Is Friday’s opening a one-off, or will you be promoting at Q? Not sure. I know I’ll be hosting the opening with Patrick and then maybe some parties down the line. I might do a weekly party at this space because it’s large and I like to do that, and it’s a contrast to something I’m working on but can’t talk about right now, which is a very small, semi-private club. You’ll probably be consulting on the design.
Yes, but I’m sworn to secrecy. This is difficult for me sometimes, as I can’t talk about some stuff here, and I often read about things I’m working on in other blogs, and I get yelled at. What does “semi-private” mean? Private — you have a number to call, and only members get in. We’re going to let some of the public come. A limited number.
What clubs do you enjoy now? Good question. I’ll get in trouble any way I answer that.
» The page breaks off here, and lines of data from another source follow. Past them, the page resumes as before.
Task: estimate the DFT-r2SCAN result for elpasolite AlF$_6$NaRb$_2$ in Fm$\bar{3}$m.
Answer: bulk modulus 50 GPa

Task: estimate the r²SCAN+rVV10 result for LaOS in Cmce.
Answer: density 5.35 g/cm³, energy above competing phases -1 meV/atom and cohesive energy 6.33 eV/atom

Q: What does DFT-r2SCAN give for Al$_9$Co$_2$ in P2$_1$/c?
A: The energy of formation is -0.28 eV per atom.
As measured, it has a formation enthalpy of -330 kJ/mol.

Q: What does r²SCAN+U, at 300 K with vibrations give for CaCu$_3$O$_{12}$Sn$_4$ in Im$\bar{3}$?
A: The volume at 300 K with vibrations by r2SCAN+U is 11.37 Å³ per atom.

Q: What does DFT-r2SCAN give for a B$_3$FeMn(131) slab in Cmcm?
A: The surface energy is 1.87 J/m².

Q: What does strained cells' levels (r²SCAN, without spin-orbit coupling) give for ordered Mg$_{0.5}$Hg$_{0.5}$S in P$\bar{4}$m2?
A: The holes' deformation potential is 1.4 eV.

Task: estimate the DFT-r2SCAN result for a CdGa$_{10}$O$_{16}$(10$\bar{1}$1) slab in R3m (remark: may be polar).
Answer: surface energy 1.22 J/m²

Task: estimate the perturbation theory (r²SCAN) result for Tl2HgSnSe4 in I-42m.
Answer: electronic permittivity, as AMSET was given it 9.3

Task: estimate the linear response in r²SCAN result for OSm$_3$Zn in Cmcm.
Answer: electron-phonon coupling λ 0.55

Q: What does DFT-r2SCAN give for an AlO$_6$Y$_3$(001) slab in Pnnm?
A: The surface energy is 1.49 J/m².

Q: What does DFT-HSE06 give for Rb2ZnBr4 in Pnma?
A: The calculated least direct gap is 4.94 eV and the calculated band gap with spin-orbit coupling is 4.84 eV.

Q: What does DFT-r2SCAN give for C$_2$N$_3$Zr$_8$ in C2/m?
A: The energy of formation is -1.21 eV per atom.

Task: estimate the an index that was given by hand result for Cu2MgGeSe4 in I-42m (gap: HSE06, wavelength: 1550, height: 310) (remark: with an index that was given by hand).
Answer: least pitch of two waveguides at 1550 nm 1200 nm and highest principal refractive index at 1550 nm 3.04

Task: estimate the DFT-r2SCAN result for MgTb in Fd$\bar{3}$m (remark: 4f moments left out).
Answer: net moment 0.00 μB per atom

Q: What does linear response in r²SCAN give for Ga$_2$Ni$_3$Sr in P6/mmm?
A: The electron-phonon coupling λ is 0.20.

Task: estimate the r²SCAN+rVV10, with independent particles result for Bi$_3$In$_4$Pb in I4/mcm.
Answer: film's extinction coefficient k at 193 nm 1.89 and film's refractive index n at 193 nm 0.38

Q: What does DFT-r2SCAN give for Cd$_2$MnTe$_3$ in P3m1?
A: The net moment is 0.00 μB per atom.

Q: What does DFT-r2SCAN give for O$_6$Sc$_3$Ti in R$\bar{3}$ (remark: the magnetic order is undecided)?
A: The net moment is 0.10 μB per atom.

Q: What does DFT-r2SCAN give for an Al$_9$Ca$_2$Pt$_3$(100) slab in Cmcm?
A: The surface energy is 1.36 J/m².

Q: What does optB86b-vdW give for CdSiP2 in I-42d?
A: The net moment is 0.00 μB per atom.

Task: estimate the DFT-r2SCAN result for La11Ir4In9 in Cmmm.
Answer: volume 27.9 Å³ per atom

Task: estimate the DFT-r2SCAN result for a B20 FeGe(201) slab in P2$_1$3.
Answer: surface energy 1.15 J/m²

Task: estimate the DFT-HSE06 result for double perovskite La$_2$LiO$_6$Ta.
Answer: lattice thermal conductivity along a at 300 K by the Boltzmann equation in HSE06 1.90 W/(m K), lattice thermal conductivity along b at 300 K by the Boltzmann equation in HSE06 1.52 W/(m K), lattice thermal conductivity along c at 300 K by the Boltzmann equation in HSE06 1.84 W/(m K), free path beyond which half of the heat is carried at 300 K by the Boltzmann equation in HSE06 12.5 nm, mean lattice thermal conductivity with one isotope of each element at 300 K by the Boltzmann equation in HSE06 1.78 W/(m K) and share of the heat-carrying phonons' scattering that is by four-phonon collisions at 300 K by the Boltzmann equation in HSE06 13.0 %

Task: estimate the DFT-HSE06 result for CaO$_4$Y$_2$ in Fd$\bar{3}$m (temperature: 600).
Answer: lattice thermal conductivity in its best direction at 600 K by the Boltzmann equation in HSE06 7.49 W/(m K), mean lattice thermal conductivity with one isotope of each element at 600 K by the Boltzmann equation in HSE06 7.50 W/(m K), share of the heat-carrying phonons' scattering that is by four-phonon collisions at 600 K by the Boltzmann equation in HSE06 7.1 %, free path beyond which half of the heat is carried at 600 K by the Boltzmann equation in HSE06 56.5 nm, lattice thermal conductivity along a at 600 K by the Boltzmann equation in HSE06 7.49 W/(m K) and lattice thermal conductivity along b at 600 K by the Boltzmann equation in HSE06 7.49 W/(m K)

Q: What does DFT-r2SCAN give for GaO$_3$Si in P2$_1$?
A: The shear modulus is 34 GPa and the Young's modulus is 80 GPa.

Task: estimate the DFT-r2SCAN result for an AgAl$_2$CuSe$_4$(001) slab in I$\bar{4}$2m.
Answer: surface energy 0.34 J/m²

Task: estimate the r²SCAN+U result for Na4Fe(P3O9)2·4H2O in P-1 (remark: the magnetic order is undecided).
Answer: net moment 0.10 μB per atom

Task: estimate the DFT-r2SCAN result for HfPTi$_2$ in Cmcm.
Answer: shear modulus 87 GPa and Young's modulus 218 GPa

Task: estimate the Meep, on r²SCAN result for CoScSn in Pnma.
Answer: wire-grid extinction ratio at 248 nm 30.9 dB and wire-grid transmittance at 248 nm 45 %

Q: What does DFT-r2SCAN give for BaLu$_2$Te$_4$ in Pnma?
A: The bulk modulus is 44 GPa.

Q: What does DFT-r2SCAN give for an AuCo$_2$Tm$_5$(001) slab in I4/mcm?
A: The surface energy is 1.04 J/m².

Task: estimate the Meep, on r²SCAN+rVV10 result for Hg$_2$Sn$_2$Sr in C2/m.
Answer: wire-grid extinction ratio at 248 nm 17.4 dB and wire-grid transmittance at 248 nm 46 %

I do think there are some good ones out there.
What are the biggest challenges for owners in today’s club market? Over-saturation. Back in the day, there were four or five good ones. Bottle service brought all sorts of new people into the game. Everyone wanted to get in on the gold rush. It looked easy. Many found out it’s harder than it looks. Few actually make money
Did you ask Patrick to co-host with you? Yes, Patrick is an old friend. They wanted a cool, high-end opening with an old -school crowd feeling comfortable, so I thought it would be fun. I also have Ethan Brown hosting and DJing. I’m going to be Ethan’s manager.
Do you think a good crowd will return to that West 27th Street/28th Street strip? They’ll come if there is something special happening. This Friday figures to be special.
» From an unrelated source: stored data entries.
Computed values

Rh2CsAs2(101) surface (I4/mmm, no. 139), thickness t = 11.5 Å; DFT-LDA; workfunction 4.12 eV
SnNbTi2(001) surface (Cmcm, no. 63), thickness t = 4.7 Å; MS-B86bl (remark: doubtful: the cells may differ in a second way, such as a distortion that only some of them made, so their differences needn't come from the stated change); workfunction 4.23 eV
Ir2S3 (Pbcn), (010) surface, 6.0 Å film; mBEEF (remark: doubtful); workfunction 5.57 eV
Ir4Ru(100) surface (I4/m, no. 87), thickness t = 9.0 Å; r2SCAN meta-GGA; workfunction 5.14 eV
β-MoTe2, nanosheet, N = 2 layers; r2SCAN+D3(BJ); workfunction 4.67 eV [experimental value: MoTe2 (1T' (monoclinic), P21/m): work function 4.5 eV (film, UPS)]
SnTaSe2(11-20) surface (P-6m2, no. 187), thickness t = 10.2 Å; r2SCAN+SOC; workfunction 4.24 eV
HfScP2(110) surface (I4_1/amd, no. 141), thickness t = 7.4 Å; r2SCAN+SOC; workfunction 3.97 eV
Nb2CSe2 (P-3m1), sheet, 2 layers; r2SCAN meta-GGA; workfunction 5.22 eV
SnPb5S6(010) surface (C2/m, no. 12), thickness t = 6.2 Å; r2SCAN meta-GGA (remark: doubtful); workfunction 3.73 eV
Co2VSi3(11-20) surface (R3m, no. 160), thickness t = 7.5 Å; DFT (PBEsol); workfunction 4.77 eV
In5NiY3, (10-10) slab, thickness ≈ 13 Å, indices referred to the ordered cell, Ga substituted for the outermost In; r2SCAN meta-GGA; workfunction 3.60 eV
AuZr8(100) surface (I4/mmm, no. 139), thickness t = 14.3 Å; r2SCAN meta-GGA; workfunction 3.41 eV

You have been an owner for years. Is going back to promoting an event or a weekly something you enjoy? I always did events at other places, even when I owned Plumm and NA. If I do a weekly, it would be a different type of weekly — maybe not at a club. Funny thing … I’ve had close to a hundred calls from people who think I’m the owner of Q. I tell them I’m hosting opening night
For the new project, do you have your old crew of celebrity investors on board? Yes, some of them will be there, as well as some new ones. I think this space will really be much more like Veruka.
What motivates you to do it again? When you ran clubs, you approached it as an art form …
Well, part of that art definitely was making money. Yes, but you took the approach that if you did it to make money, you probably wouldn’t make any … but if you made good art, you would, because it’s easy to sell good art.
Well yes, thank you. That was a basic Andy Warhol lesson. Andy felt making money from his art was very important — maybe even a validation. For me it certainly was. I feel many people can open and make loot, but not be fabulous, and many can be fabulous but broke … success for me was having both. Tell me about the film. It’s about New York nightlife. We’ll start shooting in five months to a year.
When will the new club happen? Very soon. You can’t talk about it!
OK, OK. Are you keeping busy? Strangely enough, yes. Plumm’s closing has freed me up to work on the TV shows and the film.